Another important feature is area of the property. This plot shows a lot of outliers that require treatment.
Data definition
Based on previous basic analysis, we have defined following filters in order to get a model more accurate.
- Stratum equals to 4. Other stratum requires to consider more features to get more accuracy on the model. After the filter is applied, this column is useless so it will be dropped.
- Price below 600M. For Stratum 4, 600M is a good thresholds to discard outliers.
- Total area in square meters is maximum 180. Same as price, for stratum 4, 180 square meters is a good threshold to discard outliers.
- For the price we applied a range reduction in order to change from millions to thousands by dividing all rows by 1M.
Since we are using pandas to load the data in tabular form, we use dataframe functions to filter the data.
In order to get how much improvement is reached by using coordinates, we have defined 2 filters and performed model training for each filter.
Filter 1: Without coordinates
{
df['price'] = data['price']/1000000
df = df[df['stratum'] == 4]
df = df[df['price'] <= 600]
df = df[df['total_area_m2'] == 180]
df.drop('stratum', axis=1, inplace=True)
}
Filter 2: Coordinates for Colombia Capital (Bogota)
{
df['price'] = data['price']/1000000
df = df[df['stratum'] == 4]
df = df[df['price'] <= 600]
df = df[df['total_area_m2'] == 180]
df = df[df['lat'] <= 4.8]
df = df[df['lat'] >= 4.6]
df = df[df['lng'] <= -74.2]
df = df[df['lng'] >= -74.0]
df.drop('stratum', axis=1, inplace=True)
}
Model Training
In order to apply different hiperparameters for all the regressions (since we are predicting a price, the model training must be a regression) functions selected, we have prepared different functions for each model with several parameters.
The best parameters for each model will be selected and the results along with the configuration will be appended to a dataframe to compare the results.
results = results.append(linear_regression(x_train, y_train, x_test, y_test), ignore_index=True)
results = results.append(ransac(x_train, y_train, x_test, y_test), ignore_index=True)
results = results.append(ridge(x_train, y_train, x_test, y_test), ignore_index=True)
results = results.append(elasticnet(x_train, y_train, x_test, y_test), ignore_index=True)
results = results.append(linearsvr(x_train, y_train, x_test, y_test), ignore_index=True)
results = results.append(bayesianridge(x_train, y_train, x_test, y_test), ignore_index=True)
results = results.append(lasso(x_train, y_train, x_test, y_test), ignore_index=True)
results = results.append(decisiontree_regressor(x_train, y_train, x_test, y_test), ignore_index=True)
results = results.append(randomforest_regressor(x_train, y_train, x_test, y_test), ignore_index=True)
results = results.append(gradientboost_regressor(x_train, y_train, x_test, y_test), ignore_index=True)

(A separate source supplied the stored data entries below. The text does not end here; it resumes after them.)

Ge 6.501 -3.025 3.11

One interstitial Ge atom (Ge13In24Te12, charge -2), loosely relaxed in r2SCAN+rVV10:
49
Lattice="3.1791 -9.5372 -6.3735 3.1791 9.5372 -6.3735 9.5372 -3.1791 6.3735" pbc="T T T"
Ge 6.345 -3.323 -9.532
Ge 6.227 3.289 -9.535
In 8.116 -2.139 -8.074
In 4.729 -4.564 -7.908
In 4.527 2.12 -7.886
Te 7.138 0.371 -7.822
Te 6.262 -6.449 -6.284
Ge 15.831 -3.209 -6.252
Ge 9.419 3.033 -6.312
Te 6.343 6.282 -6.332
Ge 9.552 -3.16 -6.213
Ge 5.543 0.778 -5.724
In 4.596 -1.516 -4.932
In 8.181 -4.851 -4.773
In 7.851 1.536 -4.763
In 4.42 4.665 -4.798
In 10.863 -1.48 -4.734
In 14.571 -4.765 -4.591
In 4.364 -8.074 -4.513
Te 6.602 -9.711 -3.393
Ge 9.472 0.121 -3.265
Te 6.336 -3.193 -3.216
Ge 3.145 -0.172 -3.156
Ge 9.582 6.289 -3.196
Ge 9.472 -6.428 -3.145
Te 12.67 -3.101 -3.125
Te 12.663 3.186 -3.112
Te 6.259 3.348 -2.968
In 8.016 -1.337 -1.691
In 11.126 -11.453 -1.56
In 7.844 -7.764 -1.583
In 4.773 -5.089 -1.588
In 11.091 -5.04 -1.642
In 4.677 1.296 -1.603
In 1.543 -1.32 -1.462
In 10.839 1.498 -1.534
In 7.923 5.191 -1.504
Ge 6.404 -0.022 -0.138
Te 9.557 -9.534 0.003
Ge 12.698 -6.299 -0.032
Te 9.49 -3.225 0.001
Ge 12.375 0.132 0.009
Te 9.406 3.31 0.135
In 5.232 -1.701 1.443
In 11.381 -7.823 1.589
In 7.634 -4.886 1.565
In 11.409 -1.676 1.65
In 7.586 1.531 1.599
Te 9.492 -0.047 3.205

One interstitial Ge atom (Ge13In24Te12, charge -4), loosely relaxed in r2SCAN+rVV10:
49
Lattice="3.1791 -9.5372 -6.3735 3.1791 9.5372 -6.3735 9.5372 -3.1791 6.3735" pbc="T T T"
Ge 6.408 -3.332 -9.823
In 7.907 -1.901 -8.184
In 4.866 -4.431 -8.015
In 4.597 2.046 -8.042
Te 6.374 -0.023 -6.555
Te 6.372 -6.411 -6.439
Ge 9.36 -3.159 -6.44
Ge 3.288 -3.138 -6.367
Te 12.604 -0.054 -6.372
Ge 9.387 3.109 -6.437
Ge 3.229 2.085 -5.703
In 4.474 4.412 -4.986
In 14.521 -4.884 -4.945
In 4.435 -7.946 -4.828
In 10.715 -1.606 -4.842
In 4.553 -1.51 -4.797
In 8.249 1.437 -4.795
In 7.978 -4.58 -4.732
Ge 3.339 0.412 -3.553
Te 6.384 -9.497 -3.269
Te 12.722 -3.19 -3.347
Ge 3.16 -6.301 -3.248
Ge 9.365 -6.179 -3.232
Te 6.526 3.197 -3.175
Ge 9.483 6.342 -3.223
Te 6.364 -2.922 -3.073
Ge 9.674 0.004 -3.122
Te 11.935 -8.759 -2.519
In 1.704 -1.035 -1.852
In 11.246 -5.164 -1.732
In 4.793 -4.942 -1.711
In 4.92 1.317 -1.689
In 11.722 0.809 -1.599
In 7.96 -7.644 -1.547
In 7.928 5.145 -1.507
In 8.828 -0.789 -0.769
Te 9.412 -3.581 -0.125
Te 3.121 -3.181 -0.099
Ge 6.399 -0.096 -0.064
Te 9.415 3.197 -0.125
Ge 10.686 0.361 0.951
In 11.334 -7.916 1.492
In 5.011 -1.647 1.5
In 7.377 1.774 1.484
In 7.524 -4.923 1.599
In 10.226 -2.026 2.284
Te 9.586 -6.286 3.221
In 8.245 -1.991 4.411
Ge 9.567 -3.218 6.31

One interstitial Ge atom (Ge13In24Te12, charge -1, atomic moments summing to 0.5 μB), loosely relaxed in r2SCAN+rVV10:
49
Lattice="3.1791 -9.5372 -6.3735 3.1791 9.5372 -6.3735 9.5372 -3.1791 6.3735" pbc="T T T"
Ge 6.26 -3.326 -9.654
In 7.987 -2.131 -8.161
In 4.61 1.892 -8.21
In 4.703 -4.55 -7.969
Te 7.066 0.444 -7.635
Te 6.309 -6.384 -6.357
Ge 15.825 -3.15 -6.276
Ge 9.49 -3.087 -6.283
Ge 3.218 3.007 -6.294
Ge 9.432 3.103 -6.294
Te 6.34 6.295 -6.324
Ge 5.554 0.873 -5.49
In 4.566 -1.493 -4.896
In 8.191 -4.776 -4.773
In 10.741 -1.376 -4.806
In 4.529 4.653 -4.76
In 4.477 -7.957 -4.694
In 14.523 -4.752 -4.706
In 7.947 1.711 -4.591
Te 6.489 -9.668 -3.354
Ge 3.105 -6.227 -3.276
Te 12.533 -3.164 -3.282
Ge 9.431 -6.414 -3.171
Te 6.303 -3.193 -3.208
Ge 9.555 6.282 -3.163
Ge 3.094 -0.232 -3.101
Ge 9.471 0.129 -3.138
Te 12.661 3.122 -3.118
Te 6.262 3.376 -2.828
In 11.109 -11.423 -1.585
In 7.817 -7.737 -1.579
In 4.734 -5.09 -1.577
In 11.047 -5.067 -1.639
In 7.958 -1.362 -1.644
In 4.658 1.233 -1.586
In 1.469 -1.369 -1.448
In 11.1 1.257 -1.439
In 7.981 5.18 -1.404
Ge 12.733 -6.252 -0.073
Ge 6.367 -0.039 -0.075
Te 9.543 -9.495 -0.017
Te 9.496 -3.223 0.011
Te 9.494 3.186 0.07
In 11.394 -7.782 1.526
In 5.173 -1.685 1.527
In 7.655 -4.853 1.6
In 7.583 1.563 1.585
In 11.393 -1.739 1.7
Te 9.488 -0.042 3.164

results = results.append(sgd_regressor(x_train, y_train, x_test, y_test), ignore_index=True)
results = results.append(huber_regressor(x_train, y_train, x_test, y_test), ignore_index=True)
results = results.append(theilsen_regressor(x_train, y_train, x_test, y_test), ignore_index=True)
results = results.append(xgboost(x_train, y_train, x_test, y_test), ignore_index=True)
Model Evaluation
During training model, we splitted the data with 80% used for training and 20% for testing. RMSE is used to compare the accurateness of the models. Basically we get the RMSE between the price predicted and real price from the testing dataset.
Best results are obtained for XGBoost, Random Forest Regressor, Gradient Boost, Decission Tree Regressor etc. In the case of data from filter 1 (Without coordinates) the best RMSE is 51.8M
For filter 2 (including coordinates in the dataset), the improvement is high, with a reduction of 12M in RMSE. XGBoost and Random Forest continues to be the best model reaching a RMSE of 39.7M
Final Thoughts
As we can see, the coordinates can be a very important feature (as it was supposed, since it is well know that real state is all about location, location, location) to consider in house prediction.
In additional testing, we have found some additional insights that we can consider in order to improve the accuracy of house pricing models.
- Continue to add more data. I have been feeding my dataset with additional data and always getting small improvements in the results.
- Consider more features such as: Security in the area, quality of schools nearby, parks/malls/stores nearby, accessibility, noise levels etc.
- Historical data regarding sales of each property
- Real state market indicators